When I first wrote this play, certainly people were self-producing plays about trans folks and people of color, and trans people of color, and that was happening, but it was happening very under the radar. And in mainstream theater there really wasn't much. And then in the past few years, there have been more, but sadly, a lot of these plays have trans characters in them but are not written by trans writers. And I'm not one to necessarily police and say, "Oh, you can only write something if you're from that community," but I do think that if you do write that, you have an obligation to really do your work and go beyond stereotypes and really question yourself and I don't always think that those plays have done that successfully.
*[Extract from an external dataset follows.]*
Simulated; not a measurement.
{"material": "amorphous SiO₂/largely crystalline HfO₂ with an oxide layer of 50% C and 50% Y", "family": "dipole layers between amorphous silica and largely crystalline hafnia", "design": {"dopant": "Y", "codopant": "C", "share": 50}, "added_cations_1e14_per_cm2": {"C": 3.63, "Y": 3.63}, "method": "Learned potentials made this structure. NEP89 quenched the two films, and PET-MAD relaxed them, and then, with every mass set to 25 u, melted the middle of the stack at 5000 K, held it at 3200 K for 4.5 ps, cooled it to 1400 K in 9 ps and then to 100 K, and relaxed it. r²SCAN at 500 eV (PAW, Γ point, dipole correction) then relaxed it for up to 12 steps, towards 0.12 eV/Å. Atoms tagged 0 stayed where the potentials put them, and those tagged 2 moved as one body. The undoped stacks' and crystalline oxides' values were calculated beforehand in the DFT code, with the same PAW files. A threshold shift is the vacuum step of a blank, which is the same stack with a layer of HfO₂, less this stack's. In trials with C alone, no chain of bonds joined the silica to the hafnia in 12 of 16 cells. The shift of such a cell is that of two separate faces with the oxide between them, and not of a bonded gate stack. About half of the carbon was free CO₂.", "check_against_measurements": "This method missed its check: for six elements, differences between mean shifts were 0.32 V off, where 0.25 was allowed and predicting no change gives 0.44. That supports a large change's direction, and not its size. The other quantities are unchecked. No measured shift was compared for C. Measured with Y alone, in other stacks: −0.14 V for 0.1 nm of its oxide, and −0.22 V for 0.7 nm (Zheng et al., IEEE Transactions on Electron Devices, 2022).", "limits": "There is no silicon channel, gate metal or fixed charge, and the layer was put at the interface by hand. The potentials have no explicit long-range electrostatics. PET-MAD's energies favour large dipoles more than r²SCAN's do, so it probably exaggerates differences between layers. The slab's free faces can set its gap. The melt's height is fixed by an assumed volume for each oxide, which the added thickness mostly repeats.", "note": "This is one small glass. Its step scatters from glass to glass by 0.6 to 1.2 V, depending on the layer, so only the mean of many is a prediction. A state's shares are as the DFT code divides it among the atoms, and another division would give other shares.", "zero_of_the_shifts": "The blank only adds HfO₂ to HfO₂, which should shift nothing, yet its vacuum step lies 0.26 ± 0.05 V from that of the stack with no layer, for an unknown cause. So the zero of these shifts is unsure by about that much, and those from the blank were mostly more negative than the measured ones.", "threshold_shift_of_all_cells_V": {"mean": -0.481, "standard_error": 0.088, "cells": 124, "mean_from_the_stack_with_no_layer": -0.215}, "r2SCAN": {"vacuum_step_hafnia_less_silica_eV": -0.758, "slab_gap_eV": 4.484, "highest_filled_state_shares": {"Si": 0.0, "O": 0.95, "Hf": 0.05, "C": 0.0, "Y": 0.0}, "lowest_empty_state_shares": {"Si": 0.02, "O": 0.53, "Hf": 0.29, "C": 0.05, "Y": 0.11}, "threshold_shift_V": -0.842, "largest_force_left_eV_per_angstrom": 0.102, "dopants": {"C": {"effective_coordination_number": 2.46, "oxygen_bond_angstrom": 1.222, "share_of_its_oxygens_on_Si": 0.0, "share_of_its_oxygens_on_Hf": 0.4}, "Y": {"effective_coordination_number": 5.13, "oxygen_bond_angstrom": 2.236, "share_of_its_oxygens_on_Si": 0.06, "share_of_its_oxygens_on_Hf": 0.83}}, "Si_O_Si_bridges": 47, "oxygens_on_one_Si": 2, "O_O_bonds": 0}, "structure_from_the_learned_potentials": {"cell_angstrom": [10.5, 10.5, 30.0], "elements": "Si Si Si Si O Si O O O O O O O O Si O Si O O O O Si Si O Si O Si Si O Si O Si O O Si O O Si Si O Si O O O Si O Si O O O O O O O O Si O O O Si O O O O O O Si O O O Si O O O O Hf Hf Hf O O Hf O Hf O Hf O O Hf O O Hf Hf O O Hf Hf O O Hf Hf O O O O Hf O O Hf O Hf O O Hf O O O O O O O Hf O O O O Hf Hf O O O O O Hf Hf O O O O O O O O Hf Hf C O O Y O O O O O Y O Y C O C O Y O O O C O", "tags": "1011010101001010100110011001000000101001000111001101111100101101010111101222222221111221111221211111112211122121212122121112112122111222121222221111111111111111111111", "positions_angstrom": [[5.38, 9.838, 12.912], [0.029, 0.477, 6.32], [4.32, 1.178, 10.985], [1.407, 1.068, 9.987], [0.359, 4.674, 5.681], [9.322, 2.5, 11.087], [9.82, 3.483, 7.703], [8.631, 1.168, 11.774], [0.684, 6.24, 7.89], [6.826, 9.682, 12.064], [0.181, 1.954, 5.668], [3.672, 9.9, 7.972], [10.012, 4.476, 14.46], [10.15, 7.222, 5.692], [4.463, 3.879, 9.626], [7.643, 7.976, 5.77], [10.317, 6.214, 9.262], [6.54, 6.491, 7.568], [8.519, 3.264, 5.4], [4.964, 0.008, 10.052], [1.38, 8.322, 12.22], [5.299, 6.483, 8.58], [2.772, 0.63, 7.371], [8.475, 3.653, 17.188], [8.275, 10.09, 11.448], [7.267, 3.893, 7.622], [9.726, 9.904, 8.841], [2.068, 5.144, 11.146], [4.418, 3.445, 8.071], [9.18, 8.419, 6.196], [9.658, 9.838, 5.521], [4.358, 3.107, 6.501], [4.987, 6.878, 5.489], [2.139, 1.494, 8.599], [10.338, 4.829, 12.93], [1.559, 10.446, 6.528], [5.804, 9.909, 14.447], [0.732, 6.16, 6.26], [6.57, 6.749, 5.98], [5.25, 7.991, 9.192], [3.713, 6.039, 6.152], [9.44, 8.628, 7.815], [3.912, 6.239, 7.756], [4.958, 2.594, 10.501], [4.244, 9.252, 9.331], [2.977, 6.457, 11.492], [8.556, 4.02, 8.577], [9.779, 0.637, 7.765], [4.792, 0.81, 12.484], [6.09, 1.854, 16.19], [2.232, 6.563, 5.759], [0.307, 2.11, 10.54], [5.365, 5.258, 9.669], [9.348, 9.065, 12.176], [8.404, 3.053, 9.861], [10.364, 7.828, 11.817], [7.074, 5.351, 5.329], [8.817, 5.601, 8.9], [9.443, 3.753, 12.09], [9.993, 3.36, 6.092], [0.737, 5.293, 10.226], [2.681, 1.06, 11.006], [3.708, 4.437, 5.804], [0.596, 10.152, 9.722], [3.584, 1.677, 6.412], [1.433, 4.588, 12.548], [7.146, 3.866, 5.998], [3.021, 4.16, 10.306], [2.989, 8.734, 10.205], [8.444, 9.945, 9.838], [2.914, 8.078, 11.683], [5.812, 2.971, 5.767], [0.681, 5.783, 21.028], [0.74, 6.693, 24.618], [7.744, 6.693, 24.611], [4.243, 0.074, 23.14], [5.992, 2.739, 24.241], [7.743, 0.076, 23.142], [5.993, 4.209, 22.848], [9.495, 6.738, 22.655], [9.492, 2.738, 24.247], [4.149, 8.014, 20.283], [2.683, 1.515, 20.524], [7.81, 8.125, 20.571], [9.81, 3.102, 15.883], [5.994, 6.737, 22.655], [9.494, 4.21, 22.857], [8.401, 4.226, 19.095], [4.059, 7.546, 16.905], [6.039, 6.997, 14.9], [5.694, 6.515, 17.108], [7.743, 5.324, 23.138], [7.739, 3.886, 24.668], [0.741, 8.353, 20.873], [0.743, 5.326, 23.143], [5.975, 1.33, 20.5], [4.116, 5.432, 21.008], [9.482, 0.373, 19.038], [9.549, 6.942, 20.512], [9.356, 1.664, 20.56], [2.447, 0.305, 18.94], [7.938, 5.462, 20.854], [2.49, 1.49, 22.658], [2.492, 9.462, 22.857], [7.822, 9.528, 19.144], [0.748, 0.624, 20.958], [3.611, 2.872, 14.304], [0.741, 0.076, 23.144], [5.995, 1.486, 22.658], [3.668, 4.282, 19.375], [2.489, 6.74, 22.66], [8.985, 1.526, 15.176], [4.243, 5.325, 23.139], [2.476, 5.831, 18.927], [4.244, 6.691, 24.614], [7.665, 6.329, 16.197], [9.492, 9.461, 22.852], [4.244, 3.884, 24.666], [4.271, 0.287, 21.076], [5.994, 9.458, 22.851], [2.348, 7.024, 20.536], [2.153, 3.309, 20.149], [9.957, 3.305, 19.7], [0.742, 1.444, 24.618], [7.772, 0.268, 20.994], [9.168, 7.54, 17.08], [2.493, 2.738, 24.244], [0.314, 7.646, 16.199], [7.741, 9.135, 24.668], [0.74, 9.136, 24.669], [4.548, 2.486, 19.771], [7.485, 2.654, 20.073], [0.741, 9.706, 19.385], [2.492, 7.989, 24.245], [4.243, 9.133, 24.668], [0.743, 3.886, 24.671], [9.699, 8.395, 18.864], [7.743, 1.444, 24.617], [9.201, 6.052, 18.586], [4.242, 1.442, 24.613], [2.493, 4.211, 22.855], [9.492, 1.489, 22.661], [5.993, 7.987, 24.241], [9.492, 7.988, 24.241], [2.644, 2.271, 14.089], [6.36, 7.859, 18.352], [3.01, 3.596, 17.388], [7.795, 10.252, 15.135], [10.009, 6.416, 12.577], [6.054, 0.029, 18.947], [1.665, 1.679, 13.903], [4.187, 8.712, 12.529], [10.179, 7.564, 10.19], [4.134, 9.249, 18.589], [1.145, 2.496, 16.761], [5.997, 6.757, 20.418], [1.808, 3.588, 16.962], [8.123, 7.92, 14.719], [7.26, 7.112, 15.149], [5.702, 4.121, 15.931], [2.033, 6.761, 17.044], [1.191, 4.672, 16.644], [2.019, 8.308, 18.627], [8.156, 9.329, 17.044], [5.903, 2.987, 16.064], [5.541, 5.225, 18.603]]}, "structure_after_r2SCAN": {"cell_angstrom": [10.5, 10.5, 30.0], "elements": "Si Si Si Si O Si O O O O O O O O Si O Si O O O O Si Si O Si O Si Si O Si O Si O O Si O O Si Si O Si O O O Si O Si O O O O O O O O Si O O O Si O O O O O O Si O O O Si O O O O Hf Hf Hf O O Hf O Hf O Hf O O Hf O O Hf Hf O O Hf Hf O O Hf Hf O O O O Hf O O Hf O Hf O O Hf O O O O O O O Hf O O O O Hf Hf O O O O O Hf Hf O O O O O O O O Hf Hf C O O Y O O O O O Y O Y C O C O Y O O O C O", "tags": "1011010101001010100110011001000000101001000111001101111100101101010111101222222221111221111221211111112211122121212122121112112122111222121222221111111111111111111111", "positions_angstrom": [[5.395, 9.835, 12.907], [0.029, 0.477, 6.32], [4.316, 1.176, 10.994], [1.405, 1.07, 9.987], [0.359, 4.674, 5.681], [9.324, 2.504, 11.078], [9.82, 3.483, 7.703], [8.642, 1.17, 11.76], [0.684, 6.24, 7.89], [6.82, 9.696, 12.021], [0.181, 1.954, 5.668], [3.672, 9.9, 7.972], [10.014, 4.457, 14.436], [10.15, 7.222, 5.692], [4.464, 3.88, 9.624], [7.643, 7.976, 5.77], [10.318, 6.213, 9.26], [6.54, 6.491, 7.568], [8.519, 3.264, 5.4], [4.955, 0.007, 10.057], [1.377, 8.335, 12.222], [5.299, 6.483, 8.58], [2.772, 0.63, 7.371], [8.484, 3.577, 17.115], [8.275, 10.096, 11.432], [7.267, 3.893, 7.622], [9.726, 9.904, 8.841], [2.067, 5.151, 11.137], [4.418, 3.445, 8.071], [9.18, 8.419, 6.196], [9.658, 9.838, 5.521], [4.358, 3.107, 6.501], [4.987, 6.878, 5.489], [2.139, 1.494, 8.599], [10.335, 4.834, 12.918], [1.559, 10.446, 6.528], [5.872, 9.9, 14.419], [0.732, 6.16, 6.26], [6.57, 6.749, 5.98], [5.244, 7.991, 9.193], [3.713, 6.039, 6.152], [9.44, 8.628, 7.815], [3.912, 6.239, 7.756], [4.945, 2.595, 10.505], [4.239, 9.252, 9.333], [2.965, 6.469, 11.488], [8.556, 4.02, 8.577], [9.779, 0.637, 7.765], [4.786, 0.805, 12.49], [6.033, 1.994, 16.037], [2.232, 6.563, 5.759], [0.308, 2.118, 10.528], [5.373, 5.255, 9.665], [9.346, 9.071, 12.155], [8.397, 3.047, 9.853], [10.365, 7.834, 11.812], [7.074, 5.351, 5.329], [8.817, 5.601, 8.9], [9.443, 3.77, 12.062], [9.993, 3.36, 6.092], [0.735, 5.287, 10.218], [2.676, 1.057, 11.009], [3.708, 4.437, 5.804], [0.593, 10.154, 9.723], [3.584, 1.677, 6.412], [1.43, 4.597, 12.537], [7.146, 3.866, 5.998], [3.022, 4.173, 10.298], [2.98, 8.738, 10.203], [8.44, 9.95, 9.825], [2.91, 8.089, 11.685], [5.812, 2.971, 5.767], [0.767, 5.691, 20.92], [0.833, 6.61, 24.528], [7.837, 6.609, 24.52], [4.336, -0.01, 23.05], [6.086, 2.655, 24.15], [7.836, -0.008, 23.052], [6.086, 4.126, 22.758], [9.588, 6.654, 22.565], [9.585, 2.655, 24.157], [4.24, 7.902, 20.2], [2.776, 1.414, 20.434], [7.901, 8.03, 20.501], [9.855, 3.058, 15.851], [6.087, 6.653, 22.565], [9.586, 4.126, 22.766], [8.459, 4.127, 19.039], [4.152, 7.44, 16.852], [6.12, 6.966, 14.8], [5.798, 6.431, 17.022], [7.836, 5.24, 23.047], [7.832, 3.803, 24.578], [0.836, 8.267, 20.797], [0.836, 5.242, 23.053], [6.059, 1.225, 20.408], [4.213, 5.322, 20.906], [9.569, 0.268, 18.945], [9.638, 6.851, 20.432], [9.443, 1.559, 20.465], [2.531, 0.188, 18.854], [8.026, 5.365, 20.77], [2.582, 1.406, 22.568], [2.585, 9.378, 22.766], [7.899, 9.419, 19.065], [0.837, 0.532, 20.86], [3.373, 2.892, 14.193], [0.834, -0.007, 23.053], [6.088, 1.403, 22.567], [3.773, 4.174, 19.281], [2.582, 6.657, 22.569], [9.058, 1.468, 15.142], [4.336, 5.241, 23.049], [2.574, 5.713, 18.827], [4.338, 6.607, 24.523], [7.747, 6.264, 16.079], [9.585, 9.377, 22.761], [4.337, 3.8, 24.576], [4.363, 0.184, 20.981], [6.087, 9.375, 22.761], [2.435, 6.916, 20.436], [2.265, 3.218, 20.081], [10.032, 3.189, 19.574], [0.835, 1.36, 24.528], [7.859, 0.167, 20.893], [9.256, 7.427, 17.015], [2.586, 2.654, 24.153], [0.399, 7.541, 16.137], [7.834, 9.051, 24.578], [0.833, 9.052, 24.578], [4.641, 2.367, 19.643], [7.569, 2.561, 20.019], [0.825, 9.6, 19.302], [2.584, 7.905, 24.154], [4.336, 9.05, 24.577], [0.836, 3.803, 24.58], [9.785, 8.288, 18.787], [7.836, 1.36, 24.527], [9.274, 5.947, 18.502], [4.335, 1.358, 24.522], [2.586, 4.127, 22.764], [9.585, 1.406, 22.571], [6.086, 7.903, 24.15], [9.585, 7.904, 24.151], [2.405, 2.303, 13.944], [6.486, 7.756, 18.277], [3.071, 3.476, 17.292], [7.902, 10.178, 15.071], [10.016, 6.421, 12.564], [6.14, -0.074, 18.855], [1.424, 1.725, 13.712], [4.187, 8.717, 12.525], [10.191, 7.568, 10.182], [4.211, 9.155, 18.524], [1.212, 2.352, 16.663], [6.085, 6.653, 20.333], [1.868, 3.449, 16.88], [8.203, 7.872, 14.607], [7.341, 7.065, 15.047], [5.616, 4.259, 15.77], [2.131, 6.64, 16.954], [1.22, 4.531, 16.588], [2.101, 8.177, 18.556], [8.26, 9.233, 16.954], [5.837, 3.124, 15.921], [5.652, 5.126, 18.503]]}, "run_times": ["melt and quench of 2 cells with the learned potential PET-MAD, 64 runs (166 atoms): 2,106 to 6,745 s each on 4 vCPUs (AMD EPYC, Intel Xeon).", "r²SCAN relaxation, 125 runs (166 atoms): 161 to 999 s each on 16 vCPUs (AMD EPYC, Intel Xeon).", "HSE06 single point, 4 runs (166 atoms): 435 to 1,223 s each on 16 vCPUs (AMD EPYC, Intel Xeon)."]}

I think there is a strength in the story that trans writers tell about their communities and their world, because there is nuance and complication and authenticity to a degree that is just lived. And it is hard to compete with that. But I do think, certainly now, there are more trans writers getting produced, but are those trans writers mostly trans-masculine? Yes, mostly, right now. Are they mostly white? Yes, mostly white, so far. Actors really come into this too. Who gets to play trans characters and are trans actors getting to be seen outside playing trans characters? Are casting directors able to see us as more than just one small piece of our identity? Anything else you want to add?
Whether I'm acting or writing, I can't judge my characters. I have to really understand their back stories and where they come from. And so I think there's a way in which it's very hard for me to encounter the world without also imagining what people's backstories are that bring them to a moment or to a decision. I personally find the nature of our social discourse—which I think can get very right or wrong and black and white—and especially on social media, we're not looking at each other. It's disheartening because it feels like sometimes we are made an "other" by people who would like to take our rights away from us, but I feel like sometimes we respond by then making a whole other group of people an "other" and it feels dehumanizing to me. I'm always hopeful that part of what theater does is really make that story so complicated that it's hard to say, "us" and "them." It’s just "us." I hope that theater helps people embrace the mess of it, 'cause I'm always very suspicious of the super easy simple answers of right and wrong.